[[ Reading text, beginning ]]
Skip to content

Glat0s/VideoVoiceSwap

Repository files navigation

VideoVoiceSwap

Note: This application is currently under development and needs improvements. Features and functionality may change.

videovoiceswap

Description

Swaps voices in source mp4 videos with a voice in a target audio file.

  • Perform zero-shot voice conversion, including singing voice conversion, using Seed-VC models.
  • Estimate Room Impulse Responses (RIR) directly from reverberant speech in the source video using Speech2RIR.
  • Scene cut detection for automatic RIR markers
  • Calculate the RT60 (reverberation time) of audio using BlindRT60
  • Automatically identify and segment different speakers in an audio track through speaker diarization (powered by pyannote.audio).
  • Manually define and apply simulated room acoustics to audio segments.
  • Mark audio segments for targeted voice conversion and RIR application.
  • Merge the processed audio back into the original video.

Features

  • Seed-VC Zero-Shot Voice Conversion: Swap voices (and other humans sounds) in audio segments without needing pre-trained models for specific target speakers. Supports both speech and singing.
  • Speech2RIR Integration: Automatically estimate the acoustic characteristics (RIR) of the environment from the original video's audio.
  • BlindRT60 Estimation: Calculate the reverberation time (RT60) from an audio file.
  • PySceneDetect: Auto set RIR RT60 value markers based on detected scene changes.
  • ClearVoice: Clean background noises from source target voice audio.
  • Pyanote Speaker Diarization 3.1: Identify different speakers and their speech segments in the source audio.
  • Segment-based Processing: Apply voice conversion and RIR effects to specific, user-defined time segments.
  • Manual RIR Simulation: Define custom room dimensions and target RT60 values to simulate and apply reverberation.
  • Parameter Control: Fine-tune voice conversion parameters (e.g., diffusion steps, pitch shift) and RIR settings.
[[ Reading text, end ]]
◆ Exercise requirements ◆
a) Decide whether each statement below agrees with the text on VideoVoiceSwap, replying yes or no and quoting the exact words that settle it: (i) The application's development has been completed. (ii) The Seed-VC voice conversion supports speech as well as singing. (iii) Voice swapping requires pre-trained models for specific target speakers.
b) According to the text on VideoVoiceSwap, what does ClearVoice clean from the source target voice audio?
[[ Provided data, beginning ]]
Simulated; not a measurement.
{"formula": "Zn3BeTe4", "space_group": "P-43m", "property": "point defect", "of": {"defect": "Li on Zn's site"}, "method": {"name": "HSE06 supercell at one k-point, with the atoms held where r²SCAN+rVV10 left them after a search in PBEsol, and corrected for its size", "program": "VASP 6.6.1, with our DFT code for the band gap and the permittivities, and pydefect 0.10.1 for the correction"}, "notes": ["Charges from +3 to −1 were calculated, in a supercell of 48 atoms whose images lie 10.3 Å apart. There, at one mean-value k-point, away from Γ, VASP relaxed 16 defect structures with PBEsol, and then, with r²SCAN+rVV10, the best at each charge that the defect held. A relaxation stops, often at its first step in the second functional, once it is predicted to gain under 4 meV more in the first or 8 meV in the second, and that gain is counted. One that runs out of steps may have up to 50 meV left. The size correction (after Kumagai and Oba) uses a static permittivity of 9.8.", "Only the nearest neighbours are listed, so longer bonds may be left out.", "The remaining notes are on the crystal's structure and ground state.", "The gap in r²SCAN+rVV10 is typically 20 to 30% too narrow, by our tests.", "With spin–orbit coupling a gap in r²SCAN+rVV10 is usually too narrow, so it needn't be nearer the real one than the gap without."], "caution": "Some of these results are doubtful; see the notes after them.", "values": {"host_band_gap_eV": 2.78, "stable_charges": [0, -1], "transition_levels": [{"charges": "0/-1", "above_valence_band_eV": 0.1, "below_conduction_band_eV": 2.68, "kind": "shallow acceptor"}]}, "structure": {"cell": {"a": 5.972}, "sites": [["Zn", "3c", 0, 0.5, 0.5], ["Be", "1a", 0, 0, 0], ["Te", "4e", 0.2393, 0.2393, 0.2393]], "relaxed_in": "r²SCAN+rVV10", "starting_structure": "a calculated one, made by putting other elements into a structure from the Materials Project or the Crystallography Open Database and relaxing it with the learned potential PET-OMat"}, "ground_state": {"method": "r²SCAN+rVV10", "program": "our DFT code", "energy_above_hull_meV_per_atom": 12, "magnetic_order": "none"}, "notes_on_the_results": {"notes": ["VASP then ran HSE06 on two of the defect's structures and on the perfect cell, with the atoms held. Those are the states that were stable in r²SCAN or might become so, and the hybrid hasn't tested any other charge. The valence-band top is the perfect cell's highest level, moved by r²SCAN's step from its k-point to the true top, and the gap of 2.8 eV is HSE06's by our DFT code. These values leave out spin–orbit coupling, which narrows the ground state's gap by 0.28 eV.", "As the Fermi level rises through the gap, the defect's charge goes from 0 to −1. (0/−1) is shallow: no deeper state of its hole was found, and a hydrogen-like model with a calculated band mass of 0.67 free-electron masses binds it by roughly 0.095 eV. No positive state was found to be stable in the gap.", "Counting from the valence-band top, the study from r²SCAN+rVV10's energies, in the same gap, has (0/−1) shallow, about 0.095 eV from the valence-band top by a hydrogen-like model.", "At a charge of −1, it has 4 Te at 2.64 Å, where Zn had 4 Te at 2.63 Å.", "A shallow level's depth isn't the hybrid's own, since the model takes its mass and permittivity from the study in r²SCAN. HSE06 often makes so wide a gap too narrow, by a few tenths of an eV or, in the widest, by over 2 eV, so levels may lie further from one edge or both than is given, and one just inside the true gap may be missed."], "on_the_method": {"known_error": "Only two deep acceptors' levels were checked, which were 0.06 and 0.13 eV deeper than measured."}}, "run_times": {"this_property": ["Our DFT code, r²SCAN single point, 2 runs (8 atoms): 6 s (54 k-points) and 8 s (256 k-points) on 4 vCPUs (AMD EPYC).", "Our DFT code, r²SCAN single point with band energies, 2 runs (8 atoms, 54 k-points): 5 s (bands at 4 k-points) and 8 s (bands at 19 k-points) on 4 vCPUs (AMD EPYC).", "Our DFT code, HSE06 single point (8 atoms, 54 k-points): 18 s on 16 vCPUs (AMD EPYC).", "Our DFT code, r²SCAN single point with band energies (8 atoms, 5×5×5 k-mesh, bands at 4 k-points): 9 s on 4 vCPUs (AMD EPYC).", "Our DFT code, r²SCAN DFPT Γ-point phonons, permittivity and Born charges with their ground state (8 atoms, 5×5×5 k-mesh, further k-points of its own for the field's response): 93 s on 4 vCPUs (Intel Xeon Platinum 8124M).", "pydefect, finite-size charge corrections, 17 runs: 2 to 3 s each on 4 vCPUs (Intel Xeon), summing to 37 s.", "Its runs, timed or not, include those on the perfect crystal, and the semilocal search for the defect's structures."]}}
[[ Provided data, end ]]
◆ Answer list ◆
a)
(i) No: "This application is currently under development and needs improvements."
(ii) Yes: "Supports both speech and singing."
(iii) No: "without needing pre-trained models for specific target speakers"

b) Background noises.